Searching the forums will give you much more useful advice, but that's my two-pennorth. Hope it helps.
04-29-05, 07:29 AM
You'll get a lot of good advices on how to get ready for the ride, so I'm just going to tell you how to ride the trip. Make certain that your bike received a good over by a competant mechanic. Carry the least amount of stuff you'll need for the ride, but you must have spare tube and tyre levers. Some money including loose changes.
Get your bottles filled up before the ride. Fill one with sport drink if you have at least two bottles. Do slow warm up and stretch well. There is no need to start your ride at the front, but ride with a group that has a pace you can ride with. Don't be afraid to tug in and use the guy in front of you as a wind breaker. You 'll save a lot of energy. Stop at every water stop and replenish your bottles. Maintainyour positive attitude and look out for possible accident. Enjoy your ride. Best wishes.
04-29-05, 08:05 AM
Thanks for the tips, I figured the trainer was pretty useless.

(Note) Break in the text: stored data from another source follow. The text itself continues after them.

DFT results

[MACE-MPA-0 (machine-learned potential)] trigonal Cs3RbNa2As2 (No. 156): G_Hill = 4.97 GPa, Young's modulus E in the Hill approximation = 12.40 GPa, Γ-point frequency of the computational cell's topmost phonon branch = 140.7 1/cm, mixing energy relative to Rb2NaAs and Cs2NaAs in the P63/mmc structure = 4.092 meV/atom, ν_VRH = 0.246, isotropic aggregate V_P = 2.113 km s⁻¹
[PET-MAD-S 1.6 (machine-learned potential)] monoclinic In4GaP2As3 (No. 5): G_Hill = 30.78 GPa, Young's modulus E in the Hill approximation = 79.03 GPa, ν_VRH = 0.284, Vickers hardness predicted by an empirical model = 4.648 GPa, isotropic aggregate V_P = 4.431 km s⁻¹, v_t (polycrystal) = 2.434 km s⁻¹
[MACE-MPA-0 (machine-learned potential)] MgCdHg8S8Se2 (C2): G_Hill = 14.16 GPa, Young's modulus E in the Hill approximation = 38.58 GPa, Γ-point frequency of the computational cell's topmost phonon branch = 301.0 1/cm, mixing energy relative to MgHg4S4Se and CdHg4S4Se in the Imm2 structure = 0.492 meV/atom, ν_VRH = 0.362, isotropic aggregate V_P = 3.167 km s⁻¹
[PET-OMAD-S (machine-learned potential)] Ca2NH (Fd-3m): G_Hill = 28.10 GPa, Young's modulus E in the Hill approximation = 72.37 GPa, C11 = 73.02 GPa, C12 = 48.68 GPa, C44 = 48.67 GPa, ν_VRH = 0.288
[MACE-MPA-0 (machine-learned potential)] Hf3ZrTi4Mn4Ru4 (P-43m): G_Hill = 78.01 GPa, Young's modulus E in the Hill approximation = 202.5 GPa, Γ-point frequency of the computational cell's topmost phonon branch = 257.2 1/cm, mixing energy relative to ZrTiMnRu and HfTiMnRu in the F-43m structure = 0.010 meV/atom, ν_VRH = 0.298, isotropic aggregate V_P = 5.288 km s⁻¹
[MACE-MPA-0 (machine-learned potential)] LiCdPSe4 (I-4): G_Hill = 7.34 GPa, Young's modulus E in the Hill approximation = 19.55 GPa, C11 = 28.94 GPa, C12 = 11.06 GPa, C13 = 17.21 GPa, C33 = 26.77 GPa
[PET-MAD-S 1.6 (machine-learned potential)] tetragonal BaPdZnSb2 (No. 129): G_Hill = 24.98 GPa, Young's modulus E in the Hill approximation = 65.70 GPa, C11 = 88.89 GPa, C12 = 43.22 GPa, C13 = 46.36 GPa, C33 = 83.40 GPa
[MACE-MPA-0 (machine-learned potential)] orthorhombic Sr2Cu (No. 62): G_Hill = 10.85 GPa, Young's modulus E in the Hill approximation = 26.43 GPa, ν_VRH = 0.218, isotropic aggregate V_P = 2.979 km s⁻¹, v_t (polycrystal) = 1.788 km s⁻¹, Debye temperature (elastic) = 173.7 K
[PET-MAD-S 1.6 (machine-learned potential)] monoclinic SnTe5 (No. 10): G_Hill = 11.49 GPa, Young's modulus E in the Hill approximation = 30.81 GPa, ν_VRH = 0.342, isotropic aggregate V_P = 2.740 km s⁻¹, v_t (polycrystal) = 1.344 km s⁻¹, Debye temperature (elastic) = 140.2 K
[SevenNet-0 (machine-learned potential)] orthorhombic Sn2SbTe4 (No. 43): G_Hill = 7.33 GPa, Young's modulus E in the Hill approximation = 19.81 GPa, Γ-point frequency of the computational cell's topmost phonon branch = 140.9 1/cm, ν_VRH = 0.351, isotropic aggregate V_P = 2.367 km s⁻¹, v_t (polycrystal) = 1.135 km s⁻¹
[SevenNet-0 (machine-learned potential)] SrLa3Pd4As4 (C2/m): G_Hill = 23.14 GPa, Young's modulus E in the Hill approximation = 63.30 GPa, Γ-point frequency of the computational cell's topmost phonon branch = 172.0 1/cm, mixing energy relative to LaPdAs and SrPdAs in the P63/mmc structure = -1.946 meV/atom, ν_VRH = 0.368, isotropic aggregate V_P = 3.867 km s⁻¹
[MACE-MPA-0+D3(BJ) (machine-learned potential)] tetragonal Zn2GeSiAs4 (No. 82): G_Hill = 29.57 GPa, Young's modulus E in the Hill approximation = 78.38 GPa, C11 = 102.8 GPa, C12 = 63.81 GPa, C13 = 62.80 GPa, C33 = 90.85 GPa
[r2SCAN+D3(BJ)] triclinic CdHgV2O6 (No. 1): G_Hill = 15.68 GPa, Young's modulus E in the Hill approximation = 42.93 GPa, Γ-point frequency of the computational cell's topmost phonon branch = 1003 1/cm, ν_VRH = 0.369, isotropic aggregate V_P = 3.638 km s⁻¹, v_t (polycrystal) = 1.659 km s⁻¹
[rVV10] tetragonal CrPO5 (No. 85): G_Hill = 39.40 GPa, Young's modulus E in the Hill approximation = 93.06 GPa, C11 = 184.3 GPa, C12 = 42.31 GPa, C13 = 25.80 GPa, C33 = 32.25 GPa
[Stillinger-Weber (force field)] HgZnSe2 (Cm): G_Hill = 22.48 GPa, Young's modulus E in the Hill approximation = 59.76 GPa, ν_VRH = 0.329, isotropic aggregate V_P = 3.564 km s⁻¹, v_t (polycrystal) = 1.798 km s⁻¹, Debye temperature (elastic) = 204.4 K
[MEAM (force field)] Fe2Co (P-3m1): G_Hill = 76.62 GPa, Young's modulus E in the Hill approximation = 203.5 GPa, C11 = 355.8 GPa, C12 = 138.8 GPa, C13 = 108.2 GPa, C33 = 352.2 GPa
[MACE-MPA-0 (machine-learned potential)] Nb6WPd (I4/mmm): G_Hill = 48.55 GPa, Young's modulus E in the Hill approximation = 135.2 GPa, C11 = 272.0 GPa, C12 = 189.8 GPa, C13 = 163.0 GPa, C33 = 317.6 GPa
[vdW-DF-cx] orthorhombic AlInN2 (No. 65): G_Hill = 59.95 GPa, Young's modulus E in the Hill approximation = 157.8 GPa, ν_VRH = 0.316, Vickers hardness predicted by an empirical model = 9.052 GPa, isotropic aggregate V_P = 6.574 km s⁻¹, v_t (polycrystal) = 3.410 km s⁻¹
[SevenNet-0 (machine-learned potential)] orthorhombic SrS3 (strontium trisulfide) (No. 41) (remark: doubtful: it relaxed to a cell whose proportions differ from the given one's by over 8%): G_Hill = 4.68 GPa, Young's modulus E in the Hill approximation = 13.30 GPa, ν_VRH = 0.421, isotropic aggregate V_P = 3.436 km s⁻¹, v_t (polycrystal) = 1.267 km s⁻¹, Debye temperature (elastic) = 144.2 K
[PBEsol] fluorite-type radium fluoride: G_Hill = 22.66 GPa, Young's modulus E in the Hill approximation = 59.96 GPa, C11 = 84.73 GPa, C12 = 42.27 GPa, C44 = 23.67 GPa, ν_VRH = 0.323
[MEAM (force field)] tetragonal Pt8Al (No. 139): G_Hill = 70.02 GPa, Young's modulus E in the Hill approximation = 194.1 GPa, C11 = 384.2 GPa, C12 = 218.4 GPa, C13 = 247.2 GPa, C33 = 354.1 GPa
[PET-OMat-S (machine-learned potential)] rhombohedral Cr2GaN (No. 160): G_Hill = 79.28 GPa, Young's modulus E in the Hill approximation = 202.4 GPa, C11 = 228.9 GPa, C12 = 84.35 GPa, C13 = 117.5 GPa, C33 = 278.5 GPa
[EAM (force field)] tetragonal FeNi6 (No. 139): G_Hill = 105.8 GPa, Young's modulus E in the Hill approximation = 272.2 GPa, C11 = 368.0 GPa, C12 = 77.36 GPa, C13 = 182.3 GPa, C33 = 291.3 GPa
[PET-OMat-S (machine-learned potential)] orthorhombic Ta3WMo8 (No. 71): G_Hill = 104.1 GPa, Young's modulus E in the Hill approximation = 273.3 GPa, ν_VRH = 0.313, isotropic aggregate V_P = 5.499 km s⁻¹, v_t (polycrystal) = 2.868 km s⁻¹, Debye temperature (elastic) = 376.5 K
[PET-OMat-S (machine-learned potential)] rhombohedral Sc4PdNi2Zn (No. 166): G_Hill = 32.98 GPa, Young's modulus E in the Hill approximation = 88.96 GPa, C11 = 149.4 GPa, C12 = 75.35 GPa, C13 = 68.73 GPa, C33 = 156.4 GPa
[MACE-MPA-0 (machine-learned potential)] Mn2Co2SiGe (P-6m2): G_Hill = 70.76 GPa, Young's modulus E in the Hill approximation = 182.5 GPa, C11 = 328.3 GPa, C12 = 137.7 GPa, C13 = 59.26 GPa, C33 = 200.4 GPa
[MACE-MPA-0 (machine-learned potential)] Ti2Co3IrPt2 (C2/m): G_Hill = 125.2 GPa, Young's modulus E in the Hill approximation = 320.2 GPa, Γ-point frequency of the computational cell's topmost phonon branch = 271.4 1/cm, mixing energy relative to Ti2Co3Ir3 and Ti2Co3Pt3 in the R-3m structure = -2.948 meV/atom, ν_VRH = 0.279, isotropic aggregate V_P = 5.598 km s⁻¹
[PET-OMat-S (machine-learned potential)] orthorhombic YZn2Sn2 (No. 63): G_Hill = 30.13 GPa, Young's modulus E in the Hill approximation = 78.06 GPa, ν_VRH = 0.295, isotropic aggregate V_P = 3.853 km s⁻¹, v_t (polycrystal) = 2.077 km s⁻¹, Debye temperature (elastic) = 247.3 K
[Stillinger-Weber (force field)] tetragonal Cd2ZnSeTe2 (No. 119): G_Hill = 22.58 GPa, Young's modulus E in the Hill approximation = 58.68 GPa, C11 = 82.44 GPa, C12 = 28.01 GPa, C13 = 36.23 GPa, C33 = 72.96 GPa
[MACE-MPA-0 (machine-learned potential)] monoclinic La2PdRh (No. 6): G_Hill = 17.64 GPa, Young's modulus E in the Hill approximation = 48.59 GPa, mixing energy relative to LaRh and LaPd in the Cmcm structure = -9.685 meV/atom, ν_VRH = 0.377, isotropic aggregate V_P = 3.320 km s⁻¹, v_t (polycrystal) = 1.475 km s⁻¹
[MEAM (force field)] Fe5Co (P-1): G_Hill = 82.93 GPa, Young's modulus E in the Hill approximation = 217.0 GPa, ν_VRH = 0.308, isotropic aggregate V_P = 6.106 km s⁻¹, v_t (polycrystal) = 3.215 km s⁻¹, Debye temperature (elastic) = 471.9 K
[MACE-MPA-0 (machine-learned potential)] tetragonal Sc2Rh4Ag2B (No. 139): G_Hill = 45.36 GPa, Young's modulus E in the Hill approximation = 123.3 GPa, C11 = 231.2 GPa, C12 = 75.31 GPa, C13 = 123.9 GPa, C33 = 207.6 GPa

My butt is killing me today anyway, I don't know why. There is car support "mechanics" so that's good and I presume that means transport for any gear.

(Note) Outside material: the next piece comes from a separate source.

DFT results

compound & space group & functional & net magnetic moment μ [Bohr magnetons per atom] \\
\hline
ScTi₂GeN₂ & #194 & r2SCAN & 0.00 \\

Overall then is one long ride a day the best way to go?
05-02-05, 11:09 PM
Don't think speed for now and just think distance and comfort. This is not a race adn if the scenery is nice they all you really want to concentrate on is finishing and finishing in good shape.
How's the route like, any major hills? If so ride accordingly.
On the comfort angle were your properly fit on your new roadbike. You'll be sepnding major hours on that bike and comfort is crucial to the whole finishing in good shape mentality.
EDIT: forgot the GOOD LUCK!!!
05-03-05, 10:01 AM
you'll want to ride back to back days as often as possible. if you plan on about 30-40k each ride you should be fine. get your body used to going back to back long days. Also make sure you can ride the distance of the longest day without much trouble. i.e. if the longest day is 80k then make sure you can do that one day then come back the next day and ride at least 50k without being too drained. other than that have fun.
Ditto to what everyone else is saying, but for sure get off the trainer and get outside and ride.